> _THE PROBLEM_:
Go through the entries below and collect each line with the string "oxide" in it.

[Collected data]
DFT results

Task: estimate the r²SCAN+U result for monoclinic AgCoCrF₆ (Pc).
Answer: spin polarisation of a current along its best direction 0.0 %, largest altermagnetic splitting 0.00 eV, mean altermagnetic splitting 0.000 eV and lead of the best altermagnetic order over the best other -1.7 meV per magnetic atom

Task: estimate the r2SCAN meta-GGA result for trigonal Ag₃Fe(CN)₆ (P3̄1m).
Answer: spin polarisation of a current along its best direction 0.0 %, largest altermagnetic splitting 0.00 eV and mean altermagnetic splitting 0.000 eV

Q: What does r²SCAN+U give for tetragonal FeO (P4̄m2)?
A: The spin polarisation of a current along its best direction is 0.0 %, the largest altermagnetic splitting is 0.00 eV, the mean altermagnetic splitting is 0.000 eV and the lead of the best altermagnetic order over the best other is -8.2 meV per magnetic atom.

==

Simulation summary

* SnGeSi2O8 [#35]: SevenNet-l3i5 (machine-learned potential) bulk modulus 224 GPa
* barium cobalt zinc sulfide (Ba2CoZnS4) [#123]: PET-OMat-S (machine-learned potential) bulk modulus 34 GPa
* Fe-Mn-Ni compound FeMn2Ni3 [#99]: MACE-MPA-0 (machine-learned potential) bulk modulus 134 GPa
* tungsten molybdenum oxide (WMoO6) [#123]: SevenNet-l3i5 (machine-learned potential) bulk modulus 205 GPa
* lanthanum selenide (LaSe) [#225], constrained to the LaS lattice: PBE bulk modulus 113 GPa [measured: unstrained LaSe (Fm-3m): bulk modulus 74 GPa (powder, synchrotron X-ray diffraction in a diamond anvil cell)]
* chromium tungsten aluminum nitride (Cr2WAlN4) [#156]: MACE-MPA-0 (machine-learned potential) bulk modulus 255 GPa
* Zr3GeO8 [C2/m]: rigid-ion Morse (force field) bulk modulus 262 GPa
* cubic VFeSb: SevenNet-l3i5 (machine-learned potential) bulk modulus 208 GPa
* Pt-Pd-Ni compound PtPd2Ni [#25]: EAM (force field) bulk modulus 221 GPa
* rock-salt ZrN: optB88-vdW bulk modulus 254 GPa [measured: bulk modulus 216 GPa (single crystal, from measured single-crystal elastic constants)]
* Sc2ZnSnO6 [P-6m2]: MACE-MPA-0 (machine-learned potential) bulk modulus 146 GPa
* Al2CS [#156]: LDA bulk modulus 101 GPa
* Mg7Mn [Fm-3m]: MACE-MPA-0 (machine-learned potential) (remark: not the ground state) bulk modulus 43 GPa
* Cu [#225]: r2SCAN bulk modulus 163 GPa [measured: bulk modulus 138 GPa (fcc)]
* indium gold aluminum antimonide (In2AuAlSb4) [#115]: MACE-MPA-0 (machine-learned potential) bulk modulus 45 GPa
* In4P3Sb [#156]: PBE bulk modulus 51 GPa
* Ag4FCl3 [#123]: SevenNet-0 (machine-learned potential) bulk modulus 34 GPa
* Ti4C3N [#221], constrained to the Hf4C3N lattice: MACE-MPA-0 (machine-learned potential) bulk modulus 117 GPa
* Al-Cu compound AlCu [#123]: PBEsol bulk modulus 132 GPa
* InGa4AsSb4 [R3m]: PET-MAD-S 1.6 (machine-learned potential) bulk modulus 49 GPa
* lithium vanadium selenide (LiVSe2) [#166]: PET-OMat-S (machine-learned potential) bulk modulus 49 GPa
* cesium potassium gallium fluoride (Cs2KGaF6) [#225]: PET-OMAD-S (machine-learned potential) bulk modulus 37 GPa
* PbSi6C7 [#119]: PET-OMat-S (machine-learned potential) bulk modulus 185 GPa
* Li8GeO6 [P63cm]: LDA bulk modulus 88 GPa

...

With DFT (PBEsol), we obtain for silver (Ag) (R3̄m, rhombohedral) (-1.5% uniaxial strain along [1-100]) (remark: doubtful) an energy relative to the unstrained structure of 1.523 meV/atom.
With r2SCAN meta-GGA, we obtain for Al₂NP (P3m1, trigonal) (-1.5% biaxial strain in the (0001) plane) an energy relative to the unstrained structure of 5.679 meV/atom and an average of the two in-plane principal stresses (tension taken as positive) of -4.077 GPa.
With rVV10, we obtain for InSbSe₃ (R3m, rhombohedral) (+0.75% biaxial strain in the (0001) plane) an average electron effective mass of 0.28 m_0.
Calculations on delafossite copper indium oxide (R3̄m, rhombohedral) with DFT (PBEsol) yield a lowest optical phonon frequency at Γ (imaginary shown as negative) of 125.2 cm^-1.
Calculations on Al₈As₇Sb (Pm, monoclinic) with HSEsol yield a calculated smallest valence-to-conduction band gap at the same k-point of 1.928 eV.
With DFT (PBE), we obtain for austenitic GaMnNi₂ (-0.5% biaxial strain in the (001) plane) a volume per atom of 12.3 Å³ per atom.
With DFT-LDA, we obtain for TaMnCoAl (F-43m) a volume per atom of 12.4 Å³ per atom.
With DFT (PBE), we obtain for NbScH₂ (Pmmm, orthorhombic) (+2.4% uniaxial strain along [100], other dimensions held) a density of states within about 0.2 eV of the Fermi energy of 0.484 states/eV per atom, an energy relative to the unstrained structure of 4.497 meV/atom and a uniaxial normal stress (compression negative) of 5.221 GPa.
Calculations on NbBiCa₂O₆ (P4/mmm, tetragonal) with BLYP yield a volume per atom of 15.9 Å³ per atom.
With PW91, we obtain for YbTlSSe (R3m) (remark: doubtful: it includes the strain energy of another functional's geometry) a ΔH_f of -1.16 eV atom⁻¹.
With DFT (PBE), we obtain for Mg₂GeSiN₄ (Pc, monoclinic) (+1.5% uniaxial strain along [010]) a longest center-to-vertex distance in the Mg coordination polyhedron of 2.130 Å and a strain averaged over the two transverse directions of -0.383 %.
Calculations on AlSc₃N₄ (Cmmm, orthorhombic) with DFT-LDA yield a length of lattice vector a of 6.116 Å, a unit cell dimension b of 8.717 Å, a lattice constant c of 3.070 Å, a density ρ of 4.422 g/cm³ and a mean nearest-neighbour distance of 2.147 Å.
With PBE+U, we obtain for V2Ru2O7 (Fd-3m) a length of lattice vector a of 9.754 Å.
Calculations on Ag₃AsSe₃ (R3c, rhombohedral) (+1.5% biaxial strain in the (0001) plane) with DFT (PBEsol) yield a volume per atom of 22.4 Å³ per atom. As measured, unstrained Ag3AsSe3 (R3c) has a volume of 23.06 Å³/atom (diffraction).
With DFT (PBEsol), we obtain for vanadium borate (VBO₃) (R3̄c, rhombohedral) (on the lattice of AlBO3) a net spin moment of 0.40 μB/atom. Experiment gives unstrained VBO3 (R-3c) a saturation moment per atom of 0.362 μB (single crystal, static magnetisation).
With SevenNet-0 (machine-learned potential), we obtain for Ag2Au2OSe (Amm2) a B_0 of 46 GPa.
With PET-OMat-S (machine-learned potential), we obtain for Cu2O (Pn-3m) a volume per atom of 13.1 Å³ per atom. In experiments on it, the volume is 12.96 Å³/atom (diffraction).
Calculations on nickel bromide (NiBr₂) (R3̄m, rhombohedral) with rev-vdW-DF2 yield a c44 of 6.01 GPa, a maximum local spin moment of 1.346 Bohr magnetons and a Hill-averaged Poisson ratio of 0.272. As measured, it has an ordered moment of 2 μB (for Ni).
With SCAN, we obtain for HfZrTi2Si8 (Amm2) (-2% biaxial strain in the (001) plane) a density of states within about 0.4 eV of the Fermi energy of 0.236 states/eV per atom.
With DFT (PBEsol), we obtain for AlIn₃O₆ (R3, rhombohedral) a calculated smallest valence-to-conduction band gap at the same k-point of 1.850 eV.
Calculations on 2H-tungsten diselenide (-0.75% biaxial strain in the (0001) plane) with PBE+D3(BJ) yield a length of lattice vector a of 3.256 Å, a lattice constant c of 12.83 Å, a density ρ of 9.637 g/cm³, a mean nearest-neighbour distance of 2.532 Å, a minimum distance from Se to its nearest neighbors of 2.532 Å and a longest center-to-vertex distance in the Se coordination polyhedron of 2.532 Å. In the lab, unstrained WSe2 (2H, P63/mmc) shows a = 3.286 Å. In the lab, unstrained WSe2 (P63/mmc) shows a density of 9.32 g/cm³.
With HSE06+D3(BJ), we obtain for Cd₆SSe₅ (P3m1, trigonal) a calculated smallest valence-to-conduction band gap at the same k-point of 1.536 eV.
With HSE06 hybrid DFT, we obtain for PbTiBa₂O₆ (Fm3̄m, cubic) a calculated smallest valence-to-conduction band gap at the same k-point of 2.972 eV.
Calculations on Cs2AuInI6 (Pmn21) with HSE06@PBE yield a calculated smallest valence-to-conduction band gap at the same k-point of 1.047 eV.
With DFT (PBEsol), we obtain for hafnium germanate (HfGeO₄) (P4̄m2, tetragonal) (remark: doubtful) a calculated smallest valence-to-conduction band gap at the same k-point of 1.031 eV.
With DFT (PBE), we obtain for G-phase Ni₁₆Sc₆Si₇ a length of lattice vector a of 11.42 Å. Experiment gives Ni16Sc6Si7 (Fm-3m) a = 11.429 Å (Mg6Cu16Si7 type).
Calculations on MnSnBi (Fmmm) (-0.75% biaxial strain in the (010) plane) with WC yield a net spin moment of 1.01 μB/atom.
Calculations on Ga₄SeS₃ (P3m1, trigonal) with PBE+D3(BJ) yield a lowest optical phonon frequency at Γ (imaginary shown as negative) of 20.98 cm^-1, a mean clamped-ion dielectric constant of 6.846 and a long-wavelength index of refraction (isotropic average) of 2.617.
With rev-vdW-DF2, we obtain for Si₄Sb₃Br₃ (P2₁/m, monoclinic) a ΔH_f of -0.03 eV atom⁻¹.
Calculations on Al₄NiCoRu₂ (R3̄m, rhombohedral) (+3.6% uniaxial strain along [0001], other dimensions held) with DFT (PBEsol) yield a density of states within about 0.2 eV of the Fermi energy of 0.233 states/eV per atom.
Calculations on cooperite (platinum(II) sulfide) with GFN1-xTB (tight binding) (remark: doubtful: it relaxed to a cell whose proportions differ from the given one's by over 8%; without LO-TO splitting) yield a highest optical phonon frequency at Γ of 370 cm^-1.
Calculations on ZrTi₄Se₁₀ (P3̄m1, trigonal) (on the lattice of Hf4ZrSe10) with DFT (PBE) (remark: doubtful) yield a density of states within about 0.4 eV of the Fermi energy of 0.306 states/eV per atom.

> _TASK RESPONSE_:
* tungsten molybdenum oxide (WMoO6) [#123]: SevenNet-l3i5 (machine-learned potential) bulk modulus 205 GPa
Calculations on delafossite copper indium oxide (R3̄m, rhombohedral) with DFT (PBEsol) yield a lowest optical phonon frequency at Γ (imaginary shown as negative) of 125.2 cm^-1.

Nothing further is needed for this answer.